The novel alternates between the modern day storyline set on the Titan and the story that unfolds through the diary of a little boy called Atlas who is found sheltering under a hedge in a Paris garden one day in 1928, starving and exhausted. He is taken in by the kind-hearted Landowski family who provide him with a home and an education, but it is not until many years later that he is able to begin to open up about the traumas of his past and his fear that he is still being pursued by a man who wants to kill him. It is this fear that eventually leads him to leave Paris and flee once again, but he quickly discovers that nowhere is safe and his pursuer will manage to track him down no matter where he hides. As he takes refuge in first one country then another, Atlas forms friendships with the ancestors of the girls he will later come to adopt and who will know him as their beloved Pa Salt.
This is a book where a lot of suspension of disbelief is necessary, from the number of characters with names that are ridiculous anagrams from Greek myth – including Atlas Tanit (Titan) and his enemy Kreeg Eszu (Greek Zeus), whose parents happen to be Cronus and Rhea – to the idea that so many people with connections to Pa Salt have babies in need of adoption.
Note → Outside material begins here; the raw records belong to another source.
Computed values

[HSE] triclinic PbSnSTe in P-1: calculated maximum bandgap in the neighbourhood of the Fermi energy = 0.397 eV, calculated E_LUMO − E_HOMO = 0.397 eV
[GGA-PBEsol] A15 Ti3Ir: formation energy = -0.59 eV atom⁻¹
[r²SCAN] monoclinic Cd3Zn14AuSe12Te6 in Cm: a-axis length = 15.59 Å, length of lattice vector b = 12.30 Å, lattice constant c = 9.986 Å
[GGA-PBEsol] tetragonal Hf-Fe-Cu compound Hf3Fe2Cu(110) in P4/mmm, 6.6 Å thick film: vacuum work function = 4.24 eV
[HSE] Fe4Al3 in I4/mmm, (001) surface, 9.8 Å film: net magnetization = 1.48 μB per atom
[r²SCAN] rhombohedral magnesium indium nitride Mg2InN(11-20) in R-3m, 6.4 Å thick film: vacuum work function = 3.63 eV
[PET-OMat-S (machine-learned potential)] monoclinic tantalum cobalt iridium germanide Ta4Co3IrGe4 in Pm: atomic volume = 14.6 Å³ per atom
[GGA-PBEsol] hexagonal Mn-Co compound Mn3Co(0001) in P63/mmc, 5.8 Å thick film (remark: doubtful): DOS within ~0.2 eV of EF = 1.222 states/eV per atom, near-EF spin polarization = -5.55 %, maximum spin magnetic moment on a single atom = 0.947 μ_B
[r2SCAN+SOC] Zr2SeS in Pc (remark: doubtful: the gap is so narrow that the bands may be crossed or inverted): calculated Eg = 0.04 eV
[r²SCAN] orthorhombic Pd-Au compound PdAu(100) in Pmma, 4.7 Å thick film: mean nearest-neighbour distance = 2.810 Å, vertical distance between the film's topmost and bottommost nuclei = 2.435 Å, shortest nearest-neighbor distance = 2.810 Å
[GGA-PBEsol] AgP3O8 in C2/m, (110) surface, 4.1 Å film: ionisation energy = 6.94 eV
[DFT-LDA] hexagonal Ca-Zn-Ga compound CaZn2Ga3 in P6/mmm, gold on the zinc site (Au_Zn), on 1 of 12 sublattice sites (remark: doubtful: it includes the strain energy of another functional's geometry): substitution energy E_sub = -0.77 eV
[OFR2] tetragonal Mg-W-Rh compound MgWRh6 in P4/mmm, neutral antisite tungsten on the rhodium sublattice (W_Rh) (site 1 of 2), 32-atom host supercell: DOS within ~0.4 eV of EF = 0.813 states/eV per atom
[r²SCAN] monoclinic zirconium titanium silicide Zr2Ti3Si4(010) in P21/c, 13.5 Å thick film: vacuum work function = 3.23 eV
[PET-OMat-S (machine-learned potential)] triclinic Ru-Ir-Cu-Al compound Ru3Ir2Cu2Al3 in P-1, neutral aluminum vacancy defect (Vac_Al) (8-fold site), 30-site supercell, all Δμ = 0 relative to the elemental phases: energy of formation = 3.91 eV
[vdW-DF3-opt1] Au2SnBi in Pmmn, (100) surface, 4.4 Å film: DOS within ~0.2 eV of EF = 0.426 states/eV per atom
[GGA-PBEsol] 2H-CuAlO2, sodium on the copper site (Na_Cu), 5.56% Na doping: calculated maximum bandgap in the neighbourhood of the Fermi energy = 1.870 eV, calculated E_LUMO − E_HOMO = 1.870 eV
[HSE] α-MoO3 in Pnma, lithium on the molybdenum site (Li_Mo), 12.5% Li doping (remark: doubtful): calculated maximum bandgap in the neighbourhood of the Fermi energy = 1.213 eV; vs experiment: undoped MoO3 (orthorhombic alpha-MoO3, Pnma): band gap 3.2 eV
[r²SCAN] monoclinic copper zirconium sulfide Cu2ZrS3 in C2/m: formation energy = -1.05 eV atom⁻¹
[r²SCAN] trigonal Rh-Au-Zn compound Rh2Au3Zn4(10-10) in P-3m1, 11.1 Å thick film: surface energy γ = 1.54 J m⁻²
[WC] hexagonal strontium nickel silicide SrNi3Si2 in P63/mmc: DOS within ~0.4 eV of EF = 0.500 states/eV per atom
[HSE03] tetragonal MnFe3Co2SnSi in P-4m2: DOS within ~0.4 eV of EF = 0.395 states/eV per atom, near-EF spin polarization = -26.94 %, maximum spin magnetic moment on a single atom = 3.315 μ_B
[r2SCAN0] NaCl-type SnTe, titanium on the tin site (Ti_Sn), on 1 of 16 sublattice sites: net magnetic moment of the simulation cell (spin only) = 2 μ_B, maximum spin magnetic moment on a single atom = 1.687 μ_B
[r²SCAN] hexagonal Pt-Au compound PtAu(10-10) in P63/mmc, 12.1 Å thick film: vacuum work function = 5.48 eV
[GGA-PBEsol] rhombohedral Sc-Pd-Au-Ga compound Sc4PdAu2Ga in R-3m, neutral antisite palladium on the scandium sublattice (Pd_Sc) (14-fold site), 32-site supercell, all Δμ = 0 relative to the elemental phases: energy of formation = 0.25 eV
[r²SCAN] tetragonal Ru-Rh-Pt compound RuRh2Pt(110) in P4mm, 5.7 Å thick film: DOS within ~0.2 eV of EF = 1.352 states/eV per atom
[r2SCAN+rVV10+SOC] cubic Mg-La-Cu-Ga compound MgLaCuGa in F-43m: DOS within ~0.4 eV of EF = 0.403 states/eV per atom
[SevenNet-l3i5 (machine-learned potential)] tetragonal zirconium cobalt germanide ZrCo4Ge6 in I-42m: lowest ω_opt(Γ) (< 0 if imaginary) = 75.62 cm⁻¹
[r²SCAN] tetragonal titanium molybdenum carbide Ti4MoC4(001) in I4/m, 8.6 Å thick film: DOS within ~0.2 eV of EF = 0.272 states/eV per atom
[CAM-B3LYP] triclinic yttrium ruthenium iodide Y6RuI10 in P-1 (remark: doubtful): calculated maximum bandgap in the neighbourhood of the Fermi energy = 3.401 eV
[HSE] monoclinic TiPtS2Se2 in Pm: calculated maximum bandgap in the neighbourhood of the Fermi energy = 1.070 eV, calculated E_LUMO − E_HOMO = 1.070 eV
[r2SCAN+SOC] B11 TiAu, zirconium on the gold site (Zr_Au), on 1 of 16 sublattice sites: DOS within ~0.4 eV of EF = 0.666 states/eV per atom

r2SCAN predicts that a neutral Cr-on-Zn antisite (Cr_Zn) (3-fold site) in Cr1 F5 S1 Zn1 [P1] (supercell of 32 atoms) has a theoretical widest gap near the Fermi level of 0.821 eV and a theoretical gap between filled and empty levels of 0.821 eV.

PET-MAD-S 1.6 (machine-learned potential) predicts that Cd1 Hf4 Mg3 Pt6 [Pm] has a volume of 18.7 Å³ per atom.

SG4 gives a (11-20) slab of As2 Mg1 Sn2 [R-3m] (8.1 Å thin film) a density of states within about 0.2 eV of the Fermi level of 0.168 states/eV per atom.

PBEsol predicts that a neutral Mn-site vacancy (V_Mn) (next to 12 Mn) in Fe1 Mn7 [Fm-3m] (supercell of 32 atoms) has a density of states within about 0.4 eV of the Fermi level of 1.405 states/eV per atom and a spin polarisation near the Fermi level of -5.73 %.

r2SCAN predicts that Ba2N2Cl [C2/c] has a density of states within about 0.4 eV of the Fermi level of 0.404 states/eV per atom.

PBEsol gives a neutral Zn-site vacancy (V_Zn) in Ag1 Pd2 Zn1 [Fm-3m] (supercell of 32 atoms) a density of states within about 0.4 eV of the Fermi level of 0.235 states/eV per atom.

M06-SX predicts that Sc substituting for Sr (Sc_Sr) in H4 Mg1 Sr1 [Cmc2₁] (site fraction 1/8) has a theoretical widest gap near the Fermi level of 2.882 eV, a theoretical gap between filled and empty levels of 0.970 eV, a net spin moment of the cell of 1 μB and a largest spin moment on one atom of 0.454 μB.

PET-OMAD-S (machine-learned potential) predicts that Hf4 Ru5 Y1 [P4/mmm] has an elastic constant C44 of 65.03 GPa, a Poisson's ratio (Hill average) of 0.289, a longitudinal speed of sound in a polycrystal of 4.740 km/s, a transverse speed of sound in a polycrystal of 2.580 km/s and an elastic Debye temperature of 333.8 K.

r²SCAN+SOC gives a (001) slab of Ag1 O2 Pt1 [P2/m] (19.5 Å thin film) (remark: doubtful: it includes the strain energy of another functional's geometry) a surface energy of 0.67 J/m².

DD-r²SCANH gives Ag2Al2TeSe3 [C2] a theoretical band gap of 2.43 eV.

HSE06 gives Fe2 Pd3 Pt3 [Fmmm] (remark: not the ground state) a net moment of 1.23 μB per atom.

r²SCAN+rVV10+SOC predicts that Pb3SnSe4 [Pmn21] has a theoretical gap between filled and empty levels of 0.090 eV.

PBEsol gives C2 N2 Nb1 Zr3 [R-3m] an elastic constant C33 of 477.3 GPa, an elastic constant C44 of 208.2 GPa, a Poisson's ratio (Hill average) of 0.223, a longitudinal speed of sound in a polycrystal of 8.388 km/s, a transverse speed of sound in a polycrystal of 5.008 km/s and an elastic Debye temperature of 724.5 K.

N12 gives a neutral La-site vacancy (V_La) in In3 Ir1 La3 Sn2 [P31m] (relative to the pure elements, supercell of 27 atoms) (remark: doubtful: it includes the strain energy of another functional's geometry) a defect formation energy of 3.78 eV.

r2SCAN predicts that CaLa2Zn3 [P4/mmm] has a volume of 25.9 Å³ per atom.

HSE06 predicts that Mn substituting for Mg (Mn_Mg) in Cu5 Mg1 [P6/mmm] (site fraction 1/6) has a density of states within about 0.4 eV of the Fermi level of 0.267 states/eV per atom, a spin polarisation near the Fermi level of -0.66 %, a net spin moment of the cell of 4.609 μB and a largest spin moment on one atom of 4.667 μB.

TM gives the (10-10) surface of NaN3 [R-3m] (10.5 Å film) (remark: doubtful: it includes the strain energy of another functional's geometry) a surface energy of 0.49 J/m².

PBEsol gives Sn substituting for P (Sn_P) (3-fold site) in Ba1 P3 [C2/m] (site fraction 1/24) a substitution energy of 1.09 eV.

r²SCAN+D3(BJ) predicts that S substituting for O (S_O) (2-fold site) in H4 O4 P2 Zn1 [Pmma] (site fraction 1/16) has a lattice constant a of 6.392 Å, a lattice constant b of 5.359 Å, a lattice constant c of 7.732 Å, a mean distance from the doped site to its nearest neighbour of 1.982 Å and a change in volume per atom of 7.098 %.

LC-ωPBE predicts that arsenopyrite-type rhodium diphosphide [P2₁/c] has a theoretical band gap of 5.23 eV. Experiment gives it a band gap of 1.0 eV (298 K, one-figure value compiled from Landolt-Börnstein).

r2SCAN predicts that a neutral Sc-on-Co antisite (Sc_Co) (next to 6 Co, 1 Sc and 7 Ti) in Co6 Sc1 Ti5 [Immm] (supercell of 24 atoms) has a density of states within about 0.4 eV of the Fermi level of 0.695 states/eV per atom, a spin polarisation near the Fermi level of 32.72 %, a net spin moment of the cell of 6.494 μB and a largest spin moment on one atom of 1.361 μB.

HSE06 gives the (10-10) surface of NiWP2 [P63/mmc] (5.7 Å film) (remark: doubtful: it includes the strain energy of another functional's geometry) a surface energy of 1.97 J/m².

HSE06 gives Mg3SnSe4 [I-42m] a theoretical widest gap near the Fermi level of 1.710 eV and a theoretical gap between filled and empty levels of 1.710 eV.

BEEF-vdW predicts that ordered Pt₃Al₀.₇₅Ga₀.₂₅ [P-42m] (remark: doubtful: it includes the strain energy of another functional's geometry) has an energy of formation of -0.60 eV per atom.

The events that lead to his adoptions of Electra and CeCe are particularly hard to believe. The earlier books in the series are also scattered with metaphors, symbolism and coincidences, but they are much more heavy-handed in this book. Still, I managed to overlook those things because at this stage of the series I just wanted to know how everything would be resolved and whether the theories I had been forming about Pa Salt and the other characters were correct.
I’m not sure exactly how much input Lucinda Riley and Harry Whittaker each had into this book, but I do think Whittaker does a good job of capturing his mother’s writing style; there are only a few occasions where it feels obvious that it’s not the same author, mainly where the dialogue between the sisters doesn’t feel quite right. I don’t want to be too critical, though, because we’re lucky to have this book at all and I’m sure it must have been a difficult task for Harry. Although there are some plot holes and some questions that aren’t answered very satisfactorily, overall I was impressed by how well all the separate threads from the previous seven books are brought together in this one. My only real complaint is that there wasn’t a happier ending for one particular character. Anyone who reads this book will know who I mean!
Have you read any books completed by a different author after the original author’s death? What did you think?
I thought the anagrams and Cronus and Rhea and … there were 2 other parents with names from Greek myths, but I can’t remember what they were 😄 were ridiculous, but a lot of people don’t seem to have picked up on them.
Ah, I’ve remembered! I was thinking of Pa Salt’s parents being Iapetus and Clymene, the parents of Atlas 🙄.
Yes, Iapetus and Clymene was stretching things too far, especially if they were supposed to be Russian!
What a tough job to finish writing your mother’s last book! Especially when it kind of wraps up a popular series.
It must be really difficult, but I think he did a good job!
It’s always a bit strange when a son or daughter takes up the work of a parent. I used to read the Tony Hillerbrand mysteries set in Navaho Nation (the Four Corners area of the Southwest), and they were very good, but not so much when his daughter Anne took them over. To just finish one book, though, so that the fans can have it would probably be okay.
Yes, I think just finishing another author’s book is fine, but continuing with a whole series probably isn’t a good idea.
I agree.
I have read none of these, so perhaps this isn’t a great place to start
I think starting with this final book would be quite confusing!